Occupation: Army veteran, fiscal management analyst, entrepreneur
Prior elected offices held: Surry County Parent-teacher Association founding member, United Way council member, Genieve Shelter board of directors member
1. Can you briefly summarize why you decided to run for School Board?
Investing in our children should be the priority. It is our responsibility to help them build a world we can all live in and prosper. As adults, they are entrusting us, to set the stage for their future. I am running because I take the education of our children seriously and would like to be a part of ensuring that we give them the educational best we have to offer.
2. What should be the School Board’s top priority right now?
There are numerous issues that face school systems across the country, but I believe an overarching issue that should be addressed is school safety. It is imperative that school systems provide a strategic, safe school environment for students, teachers, school staff, and administrators. The lives of our children and school staff are invaluable. We must be willing to mitigate risks, while addressing issues including the threat of violence and bullying, mental health issues, negative internal and external influences on our students, and even the shortage of teachers. This is a compounded issue because addressing safety in schools requires a real look at root-causes, impacts, and collaboration from all who have a stake in the welfare of our children’s precious lives. Neglecting any of these issues may be a detriment to the county as a whole.
3. Should the pre-Labor Day start approved by the School Board earlier this year remain in place for 2024? Why or why not?

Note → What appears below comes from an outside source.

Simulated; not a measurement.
{"formula": "CsDy2Cu3S5", "space_group": "Cmcm", "property": "large polarons", "method": {"name": "r²SCAN, by Fröhlich's model and Feynman's solution of it, from the band masses, the Born charges and the vibrations at Γ", "program": "our DFT code", "known_error": "In our tests on six simple semiconductors and halides, the electrons' coupling lay within 20% of the value that follows from measurements in five (listed by Devreese, arXiv:cond-mat/0004497) and was half of it in CuCl (whose measured phonon we took from memory), and holes, edges of d or f bands and compounds of Pb, Bi or Po weren't tested; none of those tests used our PAW files with 4f in the core."}, "notes": ["With 4f held in the core, the band edges are those of the other electrons, and the real crystal may have a 4f level between them.", "Masses are in electron masses, at the polar phonons' energy from each band edge, and α is the Fröhlich coupling. The model leaves out short-range forces, which can trap a carrier whatever its α.", "Here k is in the reciprocal vectors of the cell that is given.", "The remaining notes are on the crystal's structure and ground state.", "Dy is calculated as trivalent, with its 4f electrons held in the core, so their moment and levels are left out. Its PAW file is pslibrary's, regenerated with an added f projector that was set by agreement with VASP.", "r²SCAN puts Cu's and Ag's filled d levels too high, so such a compound's gap is typically 0.6 to 1.1 eV too narrow, and can close."], "caution": "Some of these results are doubtful; see the notes after them.", "structure": {"cell": {"a": 3.949, "b": 14.008, "c": 16.821}, "sites": [["Cs", "4c", 0, 0.0629, 0.25], ["Dy", "8f", 0, 0.1926, 0.5917], ["Cu", "4c", 0, 0.3421, 0.25], ["Cu", "8f", 0, 0.4168, 0.5356], ["S", "4c", 0, 0.7698, 0.25], ["S", "8f", 0, 0.1683, 0.0679], ["S", "8f", 0, 0.4379, 0.1076]], "relaxed_in": "r²SCAN", "starting_structure": "a measured one from the Crystallography Open Database"}, "values": {"electron_frohlich_coupling": null, "electron_polaron_binding_meV": null, "electron_polaron_mass_m_e": null, "hole_frohlich_coupling": null, "hole_polaron_binding_meV": null, "hole_polaron_mass_m_e": null, "mean_longitudinal_polar_phonon_meV": null}, "ground_state": {"method": "r²SCAN", "program": "our DFT code", "energy_above_hull_meV_per_atom": 0, "magnetic_order_without_4f_moments": "none"}, "notes_on_the_results": {"notes": ["A vibration at Γ is imaginary, at 64i cm⁻¹, so the crystal would distort. That vibration's kinetic energy is 84% Cu.", "ε∞ is 7.03. What follows is for the undistorted crystal, and leaves out any vibration that stays imaginary with the long wave's own field. By the others, 1/ε∞ − 1/ε₀, as a mean over directions, is 0.0685. The longitudinal polar modes that screen most lie between 15 and 39 meV. Of all this, only ε∞ counts as a value.", "Electrons, at the zone-boundary point k = (0, 1, 0): the conductivity mass is 0.68, and α uses ⟨√m⟩² = 0.90. Summed over the polar modes, α is 1.41, and with a mean phonon of 30 meV the length √(ħ/2mω) is 12.0 Å. The polaron is bound by 42.7 meV, and its mass is 0.97. With the band's anisotropy, the coupling is taken to add to the polaron's mass as α = 1.90 would in a round band. By direction and band, the masses run from about 0.29 to 2.2 or more, so one mass stands for them only roughly. Another valley at a point near k = (0.4, 0.99, 0), 0.10 eV further from the gap, is left out. None of these numbers for the electrons counts as a value, since the crystal would distort.", "Holes, at the zone-boundary point k = (0, 1, 0): the conductivity mass is 1.4, and α uses ⟨√m⟩² = 1.7. Summed over the polar modes, α is 1.91, and with a mean phonon of 30 meV the length √(ħ/2mω) is 8.8 Å. The polaron is bound by 57.8 meV, and its mass is 2.2. With the band's anisotropy, the coupling is taken to add to the polaron's mass as α = 2.34 would in a round band. By direction and band, the masses run from about 0.68 to 3.7 or more, so one mass stands for them only roughly. None of these numbers for the holes counts as a value, since the crystal would distort, and since in r²SCAN another valley at a point near k = (0.05, 0, 0), or a flat stretch of the band, lies within 0.05 eV of their edge, and the model leaves that out."]}, "run_times": {"this_property": ["Our DFT code, r²SCAN DFPT Γ-point phonons, permittivity and Born charges with their ground state (22 atoms, 48 k-points, 336-point k-mesh for the field's response in a reduced basis): 34 min on 16 vCPUs (AMD EPYC).", "Our DFT code, r²SCAN single point with band energies (22 atoms, 24 k-points, bands at 56 k-points): 14 s on 16 vCPUs (AMD EPYC).", "Our DFT code, r²SCAN single point with band energies, 5 runs (22 atoms, 24 k-points, bands at 14 k-points): 42 to 51 s each on 4 vCPUs (Intel Xeon), summing to 3.9 min.", "Together these used 9.5 vCPU-hours."]}}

I believe that the pre-Labor Day start of Surry County Schools should remain in place for 2024 for Surry County District students. Although we are a rural jurisdiction, we are preparing our students to compete in a global economy. Many school districts inside and outside of the continental United States have adopted a pre-Labor Day start of schools, which give those school systems more time for preparation and implementation of curriculum. It is my observation that many of the students have willingly returned to school and are doing an upstanding job thus far. I commend the Surry County Board and Dr. Sims, Surry County’s superintendent, on this sound decision.

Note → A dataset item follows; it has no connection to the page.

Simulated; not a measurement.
{"material": "amorphous Ge₂₆Se₅₀Te₂₄", "nominal_atomic_percent": {"Ge": 26.0, "Se": 50.0, "Te": 24.0}, "how_its_cells_were_made": "A learned potential (a NEP) cooled 6 melts of about 100 atoms (starting temperature 1200 K) at 0.7 K/ps, under 0.3 GPa, and another, PET-MAD, annealed them. VASP, in r²SCAN+rVV10 without spin, then relaxed each glass's atoms and volume at 0 K. The melts were cooled under a load, which was chosen to bring six trial glasses near their measured densities. So fast a quench leaves more disorder than a real glass has, and the composition may really crystallise or unmix.", "cell": "Number 6 of 6. One cell's values scatter about the glass's.", "atoms_in_the_cell": {"Ge": 26, "Se": 50, "Te": 24}, "structure": {"method": "A learned potential's quench, last relaxed in r²SCAN+rVV10 by our DFT code.", "cubic_cell_side_angstrom": 14.735, "positions_angstrom": {"Ge": [[10.06, 9.42, 13.69], [6.58, 8.86, 5.1], [9.01, 12.15, 0.62], [2.24, 9.42, 12.7], [14.36, 0.52, 11.87], [4.66, 6.59, 7.14], [12.1, 11.99, 8.21], [6.18, 4.47, 12.74], [12.2, 4.17, 1.33], [5.93, 11.43, 7.5], [5.63, 6.67, 10.08], [13.7, 2.57, 8.82], [5.6, 0.15, 8.42], [2.44, 0.5, 13.88], [11.34, 8.91, 10.12], [3.3, 0.37, 5.09], [3.44, 5.9, 2.5], [8.88, 6.69, 11.61], [4.19, 7.61, 14.16], [0.34, 12.39, 13.94], [1.94, 13.39, 2.36], [6.02, 3.65, 7.47], [0.1, 9.85, 9.5], [11.71, 0.4, 6.36], [4.56, 11.88, 4.2], [0.43, 4.85, 2.11]], "Se": [[4.49, 9.82, 13.32], [3.8, 11.4, 6.41], [4.35, 7.93, 5.23], [3.93, 1.57, 12.3], [5.19, 14.18, 4.02], [3.56, 0.9, 7.4], [7.4, 13.76, 1.37], [10.05, 7.05, 13.64], [12.03, 12.8, 6.0], [1.45, 0.39, 10.31], [6.13, 13.54, 13.99], [2.38, 13.04, 12.98], [0.36, 1.63, 13.86], [0.91, 8.69, 7.54], [5.69, 11.19, 9.83], [14.35, 12.09, 8.95], [9.96, 10.31, 11.44], [3.78, 4.4, 7.06], [11.43, 9.74, 7.9], [3.81, 8.1, 1.7], [14.54, 13.22, 1.38], [13.86, 1.37, 6.76], [6.39, 2.2, 9.36], [13.36, 13.17, 12.48], [13.82, 2.96, 2.62], [3.95, 7.91, 8.97], [6.9, 5.92, 8.01], [12.57, 4.67, 8.88], [3.01, 11.28, 2.5], [12.58, 1.6, 10.71], [10.26, 6.84, 9.7], [3.44, 0.22, 1.27], [2.19, 10.34, 10.54], [8.28, 4.42, 11.55], [13.52, 8.59, 11.02], [7.96, 7.26, 4.18], [6.55, 10.72, 3.62], [7.02, 8.15, 11.26], [6.04, 6.13, 14.46], [4.51, 4.88, 11.09], [2.81, 2.44, 4.1], [2.44, 4.45, 0.87], [7.36, 9.55, 7.22], [2.18, 7.06, 13.0], [10.06, 13.25, 13.55], [0.51, 10.04, 14.18], [5.44, 5.12, 3.54], [8.0, 10.13, 14.66], [1.31, 13.91, 4.62], [13.54, 6.09, 0.87]], "Te": [[13.02, 6.15, 6.83], [9.74, 3.75, 7.06], [11.47, 3.06, 13.84], [1.37, 2.85, 9.7], [9.0, 13.69, 3.98], [9.57, 1.45, 0.29], [1.47, 6.05, 4.17], [10.76, 11.75, 2.5], [10.29, 6.61, 6.05], [10.8, 1.04, 3.97], [8.1, 3.6, 1.29], [10.05, 0.94, 8.3], [7.34, 13.55, 7.09], [6.15, 1.97, 13.53], [13.55, 8.43, 3.91], [10.76, 8.58, 4.06], [5.09, 2.69, 2.94], [10.1, 4.88, 2.74], [7.62, 2.99, 5.5], [4.98, 13.53, 10.65], [10.55, 13.29, 9.8], [7.89, 13.4, 12.06], [0.06, 10.15, 5.66], [12.04, 10.02, 0.46]]}}, "density": {"method": "The volume that VASP's r²SCAN+rVV10 gave after the learned potential's quench.", "known_error": "It was about 4% under the measured density in 32 chalcogenide glasses and films.", "g_per_cm3": 4.62}, "thermal_conductivity": {"method": "Calculated by the harmonic theory of Allen and Feldman, in r²SCAN+rVV10 without spin, by our plane-wave PAW DFT code. That relaxed the cell's atoms again at its volume, to 0.003 eV/Å, and found its force constants by perturbation theory, at 300 eV and Γ. They were interpolated to 4×4×4 wavevectors. The long-ranged forces of the Born charges are left out in this cell, where the filled and empty levels at that k-point, which may be a defect's, lie within 0.5 eV, and the levels there are smeared by 0.05 eV. A mode's diffusivity sums its couplings to the others by the heat flux, and we gave that sum's delta function a Gaussian's standard deviation of 0.35 meV, which is four spacings of the lower half of the modes. The modes have Bose–Einstein statistics, and the structure is frozen at every temperature. Anharmonicity, the long free paths of sound waves, any electrons' heat and a film's interfaces are left out.", "known_error": "It usually reads low, and it failed its check on changes. For about 35 chalcogenide glasses and films at room temperature, it gave a median of about 0.75 of the measured value, and 0.6 to 1.15 for eight in ten. Most bulk selenides read about 0.7, as did Ge₂Sb₂Te₅, the best-measured film, while one laboratory's films and two Te-rich glasses mostly read high. It followed the changes among bulk Ge–Ga–Se glasses, but among like tellurides it did worse than assuming none. Other temperatures are unchecked, and many such glasses soften or crystallise below 600 K.", "at_300_k_w_per_m_k": 0.134, "along_x_y_and_z_at_300_k_w_per_m_k": [0.116, 0.156, 0.13], "by_temperature_w_per_m_k": {"100 K": 0.123, "150 K": 0.129, "200 K": 0.132, "250 K": 0.133, "300 K": 0.134, "400 K": 0.135, "500 K": 0.135, "600 K": 0.135}}, "run_times": ["r²SCAN+rVV10 relaxation, perturbation theory and Allen–Feldman sums in our DFT code (100 atoms): 1,204 s on 16 vCPUs (AMD EPYC)."]}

4. What more can Surry County Public Schools do to attract and retain quality teachers?
Although we live in a rural county where recruiting teachers can be a challenge, valuing our teachers is imperative. It is said that, “valuing teachers attracts better ones, increases students’ success, and society as whole”. How value looks to our teachers in Surry County will vary. I believe we need to seriously assess teacher pay and workloads; regularly recognize their importance and individual achievements; and most importantly, listen to their concerns and needs. Afterall, teachers are the cornerstone of all educational systems.
5. Should Surry County Public Schools adopt the new transgender student model policies Gov. Glenn Youngkin’s administration released earlier this year? Why or why not?
The School Board voted to adopt the updated version of the Model Policies this month. After thoroughly reading them, I am in favor of the guiding principles:
- Schools shall respect all students;
- Parents have the right to make decisions with respect to their children;
- Schools shall serve the needs of all students; and
- Schools shall partner with parents.
For the sake of each student, we must ensure there is an established relationship between teachers and parents. This policy should be at the forefront of all decisions made on behalf of the student.
In the past there has been haste to create policies and laws dismissing the rights of others (e.g., anti-disabilities, anti-women, and anti-race) where personal agendas were enforced. While I respect the governing body of law, we must not retreat to a time of discrimination where we exclude the talents of all, particularly our students.
6. What more can be done at the school division level to keep students safe from shootings?
In this current climate, I must reiterate the importance of safety in schools and the implementation of strategic risk management when it comes to protecting our children. With all the external and internal dangers that loom, continuous process improvement must be on the forefront of the safety process. The goal of safety protocols today is combating school violence that permeates schools through the negative impacts of social media, mental illness, lack of parental accountability, socioeconomic disadvantages, and those vital precautions we have ignored as a society. I highly encourage all schools to consider the Safe Communities Safe Schools (SCSS) model that addresses unsafe activity within schools. It will take community engagement and visibility of all stakeholders to deter such threats in the future. We cannot wait for politicians and bureaucracy when children’s lives and the state of our nation weigh in the balance. There must be a call to action.